CODEWITHSUNDEEP
c++pure-virtual
Hanna Khalil
Hanna Khalil

Reputation: 1055

find in container of objects of pure virtual classes

To achieve container of non-overlapping intervals I defined the following:

set<unique_ptr<interval>> db;

To ensure non-overlapping property have defined:

bool operator<(const unique_ptr<interval>& lhs, 
               const unique_ptr<interval>& rhs);

The interval class has 2 fields: start, last and so I can determine if some int falls in the range of certain interval instance.

Now I have an int n which I want to search in in the set to find which interval contains it.

I thought on creating unique_ptr<interval> dummy_interval with both first=last=n and searching call db.find(dummy_interval) but the problem is that class interval is pure virtual and so I can't create any instance of it.

How can I overcome that?

Upvotes: 0

Views: 99

Answers (1)

Holt
Holt

Reputation: 37696

Since you have non-overlapping intervals, you can use std::lower_bound with a custom comparator:

template <typename It>
It find_interval(It first, It last, int value) {
    // See explanation below.
    auto it = std::lower_bound(first, last, value, 
                               [](const std::unique_ptr<interval>& i1, int value) {
                                   return i1->start < value;
                               });
    if (it != last && (*it)->start == value) {
        return it;
    }
    --it;
    // Change this to: (*it)->end > value ? it : last
    // ...if the upper bound of the interval are not included.
    return (*it)->end < value ? last : it;
}

std::lower_bound will find the first interval that is not less (i.e. greater or equal) than value.
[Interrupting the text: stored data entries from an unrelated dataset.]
Relaxed structures: AuZnGe

In AuZnGe, every Au atom was replaced by Li, Cu or Ag. Each began in the structure of AuZnGe, and the atoms and the lattice relaxed within its symmetry.

AuZnGe (F-43m), relaxed in AM05 (VASP):
{"group": "F-43m", "cell": {"a": 6.05}, "sites": [["Au", "4a", 0, 0, 0], ["Ge", "4d", 0.25, 0.25, 0.75], ["Zn", "4c", 0.25, 0.25, 0.25]]}

AuZnGe (F-43m), relaxed in vdW-DF3-opt1 (Quantum ESPRESSO):
{"group": "F-43m", "cell": {"a": 6.076}, "sites": [["Au", "4a", 0, 0, 0], ["Ge", "4d", 0.25, 0.25, 0.75], ["Zn", "4c", 0.25, 0.25, 0.25]]}

AuZnGe (F-43m), relaxed in r2SCAN+SOC (our DFT code):
{"group": "F-43m", "cell": {"a": 6.062}, "sites": [["Au", "4a", 0, 0, 0], ["Ge", "4d", 0.25, 0.25, 0.75], ["Zn", "4c", 0.25, 0.25, 0.25]]}

AuZnGe (F-43m), relaxed in rev-vdW-DF2 (CP2K):
{"group": "F-43m", "cell": {"a": 6.155}, "sites": [["Au", "4a", 0, 0, 0], ["Ge", "4d", 0.25, 0.25, 0.75], ["Zn", "4c", 0.25, 0.25, 0.25]]}

LiZnGe (F-43m), unstable to distortion according to a learned potential, relaxed in PBEsol (our DFT code):
{"group": "F-43m", "cell": {"a": 5.752}, "sites": [["Ge", "4d", 0.25, 0.25, 0.75], ["Li", "4a", 0, 0, 0], ["Zn", "4c", 0.25, 0.25, 0.25]]}

LiZnGe (F-43m), unstable to distortion according to a learned potential, relaxed in AM05 (VASP):
{"group": "F-43m", "cell": {"a": 5.776}, "sites": [["Ge", "4d", 0.25, 0.25, 0.75], ["Li", "4a", 0, 0, 0], ["Zn", "4c", 0.25, 0.25, 0.25]]}

LiZnGe (F-43m), unstable to distortion according to a learned potential, relaxed in vdW-DF3-opt1 (Quantum ESPRESSO):
{"group": "F-43m", "cell": {"a": 5.767}, "sites": [["Ge", "4d", 0.25, 0.25, 0.75], ["Li", "4a", 0, 0, 0], ["Zn", "4c", 0.25, 0.25, 0.25]]}

LiZnGe (F-43m), unstable to distortion according to a learned potential, relaxed in r2SCAN+SOC (our DFT code):
{"group": "F-43m", "cell": {"a": 5.786}, "sites": [["Ge", "4d", 0.25, 0.25, 0.75], ["Li", "4a", 0, 0, 0], ["Zn", "4c", 0.25, 0.25, 0.25]]}

LiZnGe (F-43m), unstable to distortion according to a learned potential, relaxed in HSE06 (our DFT code):
{"group": "F-43m", "cell": {"a": 5.837}, "sites": [["Ge", "4d", 0.25, 0.25, 0.75], ["Li", "4a", 0, 0, 0], ["Zn", "4c", 0.25, 0.25, 0.25]]}

LiZnGe (F-43m), unstable to distortion according to a learned potential, relaxed in rev-vdW-DF2 (CP2K):
{"group": "F-43m", "cell": {"a": 5.902}, "sites": [["Ge", "4d", 0.25, 0.25, 0.75], ["Li", "4a", 0, 0, 0], ["Zn", "4c", 0.25, 0.25, 0.25]]}

CuZnGe (F-43m), relaxed in PBEsol (our DFT code):
{"group": "F-43m", "cell": {"a": 5.693}, "sites": [["Cu", "4a", 0, 0, 0], ["Ge", "4d", 0.25, 0.25, 0.75], ["Zn", "4c", 0.25, 0.25, 0.25]]}

CuZnGe (F-43m), relaxed in AM05 (VASP):
{"group": "F-43m", "cell": {"a": 5.701}, "sites": [["Cu", "4a", 0, 0, 0], ["Ge", "4d", 0.25, 0.25, 0.75], ["Zn", "4c", 0.25, 0.25, 0.25]]}

CuZnGe (F-43m), relaxed in vdW-DF3-opt1 (Quantum ESPRESSO):
{"group": "F-43m", "cell": {"a": 5.7}, "sites": [["Cu", "4a", 0, 0, 0], ["Ge", "4d", 0.25, 0.25, 0.75], ["Zn", "4c", 0.25, 0.25, 0.25]]}

CuZnGe (F-43m), relaxed in r2SCAN+SOC (our DFT code):
{"group": "F-43m", "cell": {"a": 5.713}, "sites": [["Cu", "4a", 0, 0, 0], ["Ge", "4d", 0.25, 0.25, 0.75], ["Zn", "4c", 0.25, 0.25, 0.25]]}

CuZnGe (F-43m), relaxed in HSE06 (our DFT code):
{"group": "F-43m", "cell": {"a": 5.764}, "sites": [["Cu", "4a", 0, 0, 0], ["Ge", "4d", 0.25, 0.25, 0.75], ["Zn", "4c", 0.25, 0.25, 0.25]]}

CuZnGe (F-43m), relaxed in rev-vdW-DF2 (CP2K):
{"group": "F-43m", "cell": {"a": 5.821}, "sites": [["Cu", "4a", 0, 0, 0], ["Ge", "4d", 0.25, 0.25, 0.75], ["Zn", "4c", 0.25, 0.25, 0.25]]}

AgZnGe (F-43m), relaxed in PBEsol (our DFT code):
{"group": "F-43m", "cell": {"a": 6.052}, "sites": [["Ag", "4a", 0, 0, 0], ["Ge", "4d", 0.25, 0.25, 0.75], ["Zn", "4c", 0.25, 0.25, 0.25]]}

AgZnGe (F-43m), relaxed in AM05 (VASP):
{"group": "F-43m", "cell": {"a": 6.054}, "sites": [["Ag", "4a", 0, 0, 0], ["Ge", "4d", 0.25, 0.25, 0.75], ["Zn", "4c", 0.25, 0.25, 0.25]]}

AgZnGe (F-43m), relaxed in vdW-DF3-opt1 (Quantum ESPRESSO):
{"group": "F-43m", "cell": {"a": 6.08}, "sites": [["Ag", "4a", 0, 0, 0], ["Ge", "4d", 0.25, 0.25, 0.75], ["Zn", "4c", 0.25, 0.25, 0.25]]}

AgZnGe (F-43m), relaxed in r2SCAN+SOC (our DFT code):
{"group": "F-43m", "cell": {"a": 6.084}, "sites": [["Ag", "4a", 0, 0, 0], ["Ge", "4d", 0.25, 0.25, 0.75], ["Zn", "4c", 0.25, 0.25, 0.25]]}

AgZnGe (F-43m), relaxed in HSE06 (our DFT code):
{"group": "F-43m", "cell": {"a": 6.13}, "sites": [["Ag", "4a", 0, 0, 0], ["Ge", "4d", 0.25, 0.25, 0.75], ["Zn", "4c", 0.25, 0.25, 0.25]]}

AgZnGe (F-43m), relaxed in rev-vdW-DF2 (CP2K):
{"group": "F-43m", "cell": {"a": 6.191}, "sites": [["Ag", "4a", 0, 0, 0], ["Ge", "4d", 0.25, 0.25, 0.75], ["Zn", "4c", 0.25, 0.25, 0.25]]}

CuZnGe (F-43m), held on the lattice of AuZnGe, relaxed in r2SCAN (our DFT code):
{"group": "F-43m", "cell": {"a": 6.077}, "sites": [["Cu", "4a", 0, 0, 0], ["Ge", "4d", 0.25, 0.25, 0.75], ["Zn", "4c", 0.25, 0.25, 0.25]]}

CuZnGe (F-43m), held on the lattice of AuZnGe, relaxed in PBEsol (our DFT code):
{"group": "F-43m", "cell": {"a": 6.051}, "sites": [["Cu", "4a", 0, 0, 0], ["Ge", "4d", 0.25, 0.25, 0.75], ["Zn", "4c", 0.25, 0.25, 0.25]]}

CuZnGe (F-43m), held on the lattice of AuZnGe, relaxed in AM05 (VASP):
{"group": "F-43m", "cell": {"a": 6.05}, "sites": [["Cu", "4a", 0, 0, 0], ["Ge", "4d", 0.25, 0.25, 0.75], ["Zn", "4c", 0.25, 0.25, 0.25]]}

CuZnGe (F-43m), held on the lattice of AuZnGe, relaxed in vdW-DF3-opt1 (Quantum ESPRESSO):
{"group": "F-43m", "cell": {"a": 6.076}, "sites": [["Cu", "4a", 0, 0, 0], ["Ge", "4d", 0.25, 0.25, 0.75], ["Zn", "4c", 0.25, 0.25, 0.25]]}

CuZnGe (F-43m), held on the lattice of AuZnGe, relaxed in r2SCAN+SOC (our DFT code):
{"group": "F-43m", "cell": {"a": 6.062}, "sites": [["Cu", "4a", 0, 0, 0], ["Ge", "4d", 0.25, 0.25, 0.75], ["Zn", "4c", 0.25, 0.25, 0.25]]}

CuZnGe (F-43m), held on the lattice of AuZnGe, relaxed in HSE06 (our DFT code):
{"group": "F-43m", "cell": {"a": 6.101}, "sites": [["Cu", "4a", 0, 0, 0], ["Ge", "4d", 0.25, 0.25, 0.75], ["Zn", "4c", 0.25, 0.25, 0.25]]}

CuZnGe (F-43m), held on the lattice of AuZnGe, relaxed in rev-vdW-DF2 (CP2K):
{"group": "F-43m", "cell": {"a": 6.155}, "sites": [["Cu", "4a", 0, 0, 0], ["Ge", "4d", 0.25, 0.25, 0.75], ["Zn", "4c", 0.25, 0.25, 0.25]]}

Since we are comparing with the start, we have two case:

  • The value is the start of the interval, in which case the interval itself will be returned (firstif);
  • The value is not the start of the interval, in which case the next interval will be returned, so we need to decrement it (--it).
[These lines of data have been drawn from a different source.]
Relaxed structures: CuAl7

In CuAl7, one Al atom in 21 (site 1 of 4) was replaced by Si, Cd or In. All runs used one cell of 24 atoms, in which the atoms and the lattice relaxed.

CuAl7 (C2/m), relaxed in PBEsol (VASP):
{"group": "C2/m", "cell": {"a": 12.082, "b": 2.826, "c": 9.249, "beta": 128.4}, "sites": [["Al", "2a", 0, 0, 0], ["Al", "4i", 0.1191, 0, 0.3782], ["Al", "4i", 0.1263, 0.5, 0.8746], ["Al", "4i", 0.2417, 0, 0.7392], ["Cu", "2d", 0, 0.5, 0.5]]}

CuAl7 (C2/m), relaxed in r2SCAN (VASP):
{"group": "C2/m", "cell": {"a": 12.05, "b": 2.814, "c": 9.21, "beta": 128.56}, "sites": [["Al", "2a", 0, 0, 0], ["Al", "4i", 0.1195, 0, 0.3776], ["Al", "4i", 0.1264, 0.5, 0.8749], ["Al", "4i", 0.2425, 0, 0.7402], ["Cu", "2d", 0, 0.5, 0.5]]}

CuAl7 (C2/m), relaxed in PBE+D4 (CP2K):
{"group": "C2/m", "cell": {"a": 12.035, "b": 2.801, "c": 9.18, "beta": 128.51}, "sites": [["Al", "2a", 0, 0, 0], ["Al", "4i", 0.1201, 0, 0.3774], ["Al", "4i", 0.1262, 0.5, 0.8746], ["Al", "4i", 0.2433, 0, 0.7412], ["Cu", "2d", 0, 0.5, 0.5]]}

Si substituting for Al (site 1 of 4) in CuAl7 (C2/m), 1 in 21, relaxed in PBEsol (VASP):
24
Lattice="-6.0419 -4.2097 0.0262 -6.0419 4.2097 0.0262 -0.286 -4.2097 -7.2382" pbc="T T T"
Al -8.57 -4.21 -6.3
Al -2.54 -2.813 -6.329
Al -8.582 -1.397 -6.303
Al -4.706 -4.21 -5.331
Al -10.753 -2.8 -5.308
Al -4.711 -1.41 -5.334
Al -7.06 -5.618 -4.468
Al -7.06 -2.801 -4.468
Al -7.066 0 -4.473
Cu -9.205 -4.21 -3.631
Cu -3.163 -2.803 -3.581
Cu -9.205 -1.406 -3.555
Al -5.324 -4.21 -2.714
Al -5.29 -1.392 -2.702
Al -5.29 1.392 -2.702
Al -1.642 -1.393 -1.874
Al -7.684 -2.817 -1.848
Al -7.651 0 -1.849
Al -3.797 -2.8 -0.891
Al -9.839 -1.409 -0.865
Si -3.78 0 -0.895
Al -6.031 -1.397 0.021
Al -0.007 0 -0.005
Al -6.031 1.397 0.021

Cd substituting for Al (site 1 of 4) in CuAl7 (C2/m), 1 in 21, relaxed in PBEsol (VASP):
24
Lattice="-6.0251 -4.2659 0.0224 -6.0251 4.2659 0.0224 -0.2908 -4.2659 -7.3375" pbc="T T T"
Al -6.351 -5.71 -7.303
Al -0.306 -4.266 -7.331
Al -6.351 -2.821 -7.303
Al -8.557 -4.266 -6.379
Al -2.529 -2.832 -6.361
Al -8.554 -1.434 -6.339
Al -4.713 -4.266 -5.35
Al -10.737 -2.85 -5.382
Al -4.712 -1.416 -5.405
Al -7.048 -5.683 -4.529
Al -7.048 -2.849 -4.529
Al -7.05 0 -4.523
Cu -9.167 -4.266 -3.723
Cu -3.159 -2.842 -3.669
Cu -9.184 -1.424 -3.647
Al -5.291 -1.441 -2.784
Al -5.291 1.441 -2.784
Al -5.287 -4.266 -2.738
Al -7.607 -2.819 -1.913
Al -1.582 -1.447 -1.935
Al -7.635 0 -1.9
Al -3.778 -2.873 -0.906
Al -9.803 -1.392 -0.884
Cd -3.775 0 -0.911

Cd substituting for Al (site 1 of 4) in CuAl7 (C2/m), 1 in 21, relaxed in PBE+D4 (CP2K):
24
Lattice="-6.0189 -4.2311 0.0085 -6.0189 4.2311 0.0085 -0.3072 -4.2311 -7.272" pbc="T T T"
Al -0.324 -4.231 -7.262
Al -6.366 -5.666 -7.248
Al -6.366 -2.796 -7.248
Al -8.561 -4.231 -6.349
Al -2.536 -2.805 -6.305
Al -8.555 -1.426 -6.297
Al -10.749 -2.825 -5.379
Al -4.73 -1.407 -5.388
Al -4.721 -4.231 -5.317
Al -7.032 -5.634 -4.512
Al -7.032 -2.828 -4.512
Al -7.04 0 -4.504
Cu -9.17 -4.231 -3.732
Cu -3.16 -2.802 -3.631
Cu -9.179 -1.429 -3.623
Al -5.317 -1.432 -2.773
Al -5.317 1.432 -2.773
Al -5.304 -4.231 -2.716
Al -7.587 -2.795 -1.896
Al -1.568 -1.436 -1.905
Al -7.624 0 -1.883
Al -3.78 -2.855 -0.907
Al -9.799 -1.376 -0.899
Cd -3.777 0 -0.916

In substituting for Al (site 1 of 4) in CuAl7 (C2/m), 1 in 21, relaxed in PBEsol (VASP):
24
Lattice="-6.0568 -4.2755 0.0094 -6.0568 4.2755 0.0094 -0.3082 -4.2755 -7.3395" pbc="T T T"
Al -6.414 -5.726 -7.305
Al -0.335 -4.275 -7.331
Al -6.414 -2.825 -7.305
Al -8.618 -4.275 -6.399
Al -2.555 -2.829 -6.343
Al -8.612 -1.446 -6.333
Al -10.811 -2.85 -5.431
Al -4.754 -1.425 -5.44
Al -4.745 -4.275 -5.347
Al -7.095 -5.687 -4.545
Al -7.095 -2.864 -4.545
Al -7.096 0 -4.537
Cu -9.233 -4.275 -3.782
Cu -3.178 -2.846 -3.657
Cu -9.234 -1.429 -3.648
Al -5.336 -1.461 -2.825
Al -5.336 1.461 -2.825
Al -5.326 -4.275 -2.744
Al -7.626 -2.811 -1.922
Al -1.569 -1.464 -1.931
Al -7.665 0 -1.903
Al -3.799 -2.892 -0.917
Al -9.856 -1.383 -0.908
In -3.793 0 -0.94

In substituting for Al (site 1 of 4) in CuAl7 (C2/m), 1 in 21, relaxed in r2SCAN (VASP):
24
Lattice="-6.0539 -4.259 0.0123 -6.0539 4.259 0.0123 -0.3044 -4.259 -7.2882" pbc="T T T"
Al -0.328 -4.259 -7.279
Al -6.408 -5.705 -7.248
Al -6.408 -2.813 -7.248
Al -8.609 -4.259 -6.355
Al -2.547 -2.815 -6.302
Al -8.601 -1.444 -6.289
Al -10.802 -2.84 -5.394
Al -4.748 -1.419 -5.406
Al -4.744 -4.259 -5.314
Al -7.081 -5.665 -4.513
Al -7.081 -2.853 -4.513
Al -7.081 0 -4.508
Cu -9.22 -4.259 -3.748
Cu -3.175 -2.835 -3.63
Cu -9.229 -1.424 -3.618
Al -5.349 -1.458 -2.8
Al -5.349 1.458 -2.8
Al -5.334 -4.259 -2.72
Al -7.616 -2.8 -1.895
Al -1.562 -1.459 -1.907
Al -7.659 0 -1.877
Al -3.799 -2.884 -0.908
Al -9.853 -1.375 -0.896
In -3.794 0 -0.933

Since we are only checking the start in std::lower_bound, we need to check the end before returning.

std::lower_bound has a logarithmic complexity, and the above call is valid because the range [first, last) is ordered with respect to the comparator we provide (the lambda) - I am assuming db is sorted according to the start of intervals.
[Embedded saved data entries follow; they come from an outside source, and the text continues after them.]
Relaxed structures: CuAlSe2

In CuAlSe2, one Cu atom in 8 was replaced by Zn or Cd. All runs used one cell of 32 atoms, in which the atoms and the lattice relaxed.

CuAlSe2 (P42/m), relaxed in HSE06:
{"group": "P4_2/m", "cell": {"a": 6.103, "c": 6.18}, "sites": [["Al", "2e", 0, 0, 0.25], ["Cu", "2c", 0, 0.5, 0], ["Se", "4j", 0.2016, 0.2279, 0.5]]}

Zn substituting for Cu in CuAlSe2 (P42/m), 1 in 8, spin-polarized, relaxed in HSE06 (doubtful: the cell's symmetry or starting geometry may have kept it from a lower structure):
{"group": "C2/m", "cell": {"a": 17.137, "b": 12.326, "c": 12.241, "beta": 133.25}, "sites": [["Al", "8j", 0.2364, 0.1246, 0.2312], ["Al", "8j", 0.2479, 0.3751, 0.2469], ["Cu", "2a", 0, 0, 0], ["Cu", "2b", 0, 0.5, 0], ["Cu", "2c", 0, 0, 0.5], ["Cu", "4e", 0.25, 0.25, 0], ["Cu", "4f", 0.25, 0.25, 0.5], ["Se", "4i", 0.1397, 0, 0.2546], ["Se", "4i", 0.1442, 0.5, 0.2567], ["Se", "4i", 0.1446, 0, 0.755], ["Se", "4i", 0.1693, 0.5, 0.7941], ["Se", "8j", 0.133, 0.2563, 0.032], ["Se", "8j", 0.1455, 0.2568, 0.5532], ["Zn", "2d", 0, 0.5, 0.5]]}

Zn substituting for Cu in CuAlSe2 (P42/m), 1 in 8, spin-polarized, relaxed in PBEsol (doubtful: the cell's symmetry or starting geometry may have kept it from a lower structure):
{"group": "C2/m", "cell": {"a": 16.053, "b": 12.192, "c": 11.312, "beta": 133.35}, "sites": [["Al", "8j", 0.2326, 0.1249, 0.2293], ["Al", "8j", 0.2488, 0.375, 0.2487], ["Cu", "2a", 0, 0, 0], ["Cu", "2b", 0, 0.5, 0], ["Cu", "2c", 0, 0, 0.5], ["Cu", "4e", 0.25, 0.25, 0], ["Cu", "4f", 0.25, 0.25, 0.5], ["Se", "4i", 0.1386, 0, 0.2742], ["Se", "4i", 0.1449, 0.5, 0.2761], ["Se", "4i", 0.145, 0, 0.7733], ["Se", "4i", 0.171, 0.5, 0.8084], ["Se", "8j", 0.1155, 0.2575, 0.0125], ["Se", "8j", 0.1279, 0.2587, 0.5352], ["Zn", "2d", 0, 0.5, 0.5]]}

Zn substituting for Cu in CuAlSe2 (P42/m), 1 in 8, spin-polarized, relaxed in r2SCAN (doubtful: the cell's symmetry or starting geometry may have kept it from a lower structure):
{"group": "C2/m", "cell": {"a": 16.515, "b": 12.272, "c": 11.7, "beta": 133.21}, "sites": [["Al", "8j", 0.2347, 0.1248, 0.2304], ["Al", "8j", 0.248, 0.3751, 0.2471], ["Cu", "2a", 0, 0, 0], ["Cu", "2b", 0, 0.5, 0], ["Cu", "2c", 0, 0, 0.5], ["Cu", "4e", 0.25, 0.25, 0], ["Cu", "4f", 0.25, 0.25, 0.5], ["Se", "4i", 0.1391, 0, 0.2649], ["Se", "4i", 0.1444, 0.5, 0.2669], ["Se", "4i", 0.1445, 0, 0.7645], ["Se", "4i", 0.1711, 0.5, 0.8035], ["Se", "8j", 0.1234, 0.2567, 0.0213], ["Se", "8j", 0.1362, 0.2572, 0.5438], ["Zn", "2d", 0, 0.5, 0.5]]}

Cd substituting for Cu in CuAlSe2 (P42/m), 1 in 8, spin-polarized, relaxed in HSE06:
32
Lattice="6.0854 6.2074 6.1793 -6.1566 6.2723 -6.174 -6.0987 -6.2019 6.1861" pbc="T T T"
Al -6.182 6.151 -4.617
Cu -3.207 6.12 -3.056
Se -5.046 4.747 -3.009
Se -10.737 0.939 0.022
Se -4.915 1.396 0.02
Cu -6.3 3.229 0.015
Se -1.354 4.934 0.012
Se -4.792 7.481 0.02
Cu -0.224 9.419 0.017
Al -0.133 6.313 1.546
Al -6.209 0.059 1.557
Se -1.147 1.425 3.039
Se -5.055 4.748 3.047
Se -4.888 -1.216 3.134
Cu -3.041 0.138 3.095
Se -7.536 1.374 3.086
Se 1.198 4.984 3.088
Cu -3.217 6.121 3.09
Cu 3.043 6.338 3.117
Se -1.447 7.577 3.126
Al -0.04 -0.001 4.642
Al -6.224 0.114 4.67
Al -6.192 6.156 4.65
Al -0.121 6.266 4.661
Cd -4.94 -2.631 6.212
Se -1.488 -1.175 6.186
Se -4.899 1.429 6.205
Cu 0.037 3.084 6.195
Se -1.374 4.892 6.198
Se 4.567 4.981 6.186
Al -0.046 -0.004 7.737
Se -1.16 1.423 9.336

Cd substituting for Cu in CuAlSe2 (P42/m), 1 in 8, spin-polarized, relaxed in PBEsol:
32
Lattice="5.6394 5.7708 6.1262 -5.7162 5.8363 -6.1158 -5.6418 -5.7602 6.1181" pbc="T T T"
Al -5.795 5.686 -4.569
Cu -3.051 5.651 -3.052
Se -4.751 4.161 -2.988
Al -5.709 5.84 -1.519
Se -9.799 0.798 0.011
Se -4.374 1.357 0.013
Cu -5.839 3.084 0.013
Se -1.443 4.55 0.017
Se -4.146 6.895 0.014
Cu -0.256 8.871 0.02
Al -5.743 0.05 1.533
Al -5.707 5.84 1.549
Al -0.146 5.895 1.531
Se -7.054 1.447 3.021
Se -0.984 1.558 3.021
Se -4.75 4.164 3.023
Se 1.163 4.473 3.032
Se -4.478 -1.29 3.126
Cu -2.752 0.159 3.082
Cu -3.05 5.655 3.089
Se -1.412 7.211 3.127
Al -5.789 0.136 4.622
Al -5.796 5.693 4.6
Al -0.102 5.818 4.621
Cd -4.518 -2.404 6.138
Se -1.592 -1.022 6.131
Se -4.392 1.428 6.136
Cu 0.142 2.811 6.135
Se -1.406 4.454 6.14
Se 3.919 4.685 6.136
Cu -2.753 0.162 9.185
Se -0.984 1.56 9.236

Cd substituting for Cu in CuAlSe2 (P42/m), 1 in 8, spin-polarized, relaxed in r2SCAN:
32
Lattice="5.8335 5.9615 6.1586 -5.8996 6.0232 -6.1548 -5.8409 -5.9577 6.1617" pbc="T T T"
Al -5.963 5.877 -4.6
Cu -3.099 5.852 -3.066
Se -4.862 4.419 -3.003
Se -10.208 0.823 0.017
Se -4.6 1.366 0.016
Cu -6.035 3.131 0.014
Se -1.401 4.715 0.012
Se -4.412 7.163 0.016
Cu -0.263 9.075 0.013
Al -5.942 0.056 1.545
Al -0.145 6.073 1.537
Se -1.064 1.494 3.034
Se -4.867 4.422 3.036
Se -4.662 -1.262 3.127
Cu -2.893 0.154 3.099
Se -7.256 1.417 3.057
Se 1.172 4.697 3.064
Cu -3.104 5.854 3.096
Se -1.42 7.377 3.13
Al -0.001 0.011 4.625
Al -5.97 5.881 4.629
Al -0.107 6.018 4.644
Al -5.981 0.115 4.651
Cd -4.668 -2.526 6.182
Se -1.523 -1.082 6.168
Se -4.613 1.413 6.177
Cu 0.11 2.944 6.171
Se -1.386 4.649 6.173
Se 4.195 4.799 6.168
Al -0.005 0.011 7.713
Cu -2.9 0.156 9.247
Se -1.071 1.495 9.302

See http://rextester.com/FBHYH63411 for a full implementation.

Side note: If you are not inserting/removing intervals often, you may be better off using a sorted std::vector.

Edit: Old answer - You probably cannot use std::set::find to find your interval because the comparator you are using in db compares two interval, not an interval and an int, and std::set::find uses this comparator (even with a "dummy" interval, you would need a valid relation, which may be hard to obtain).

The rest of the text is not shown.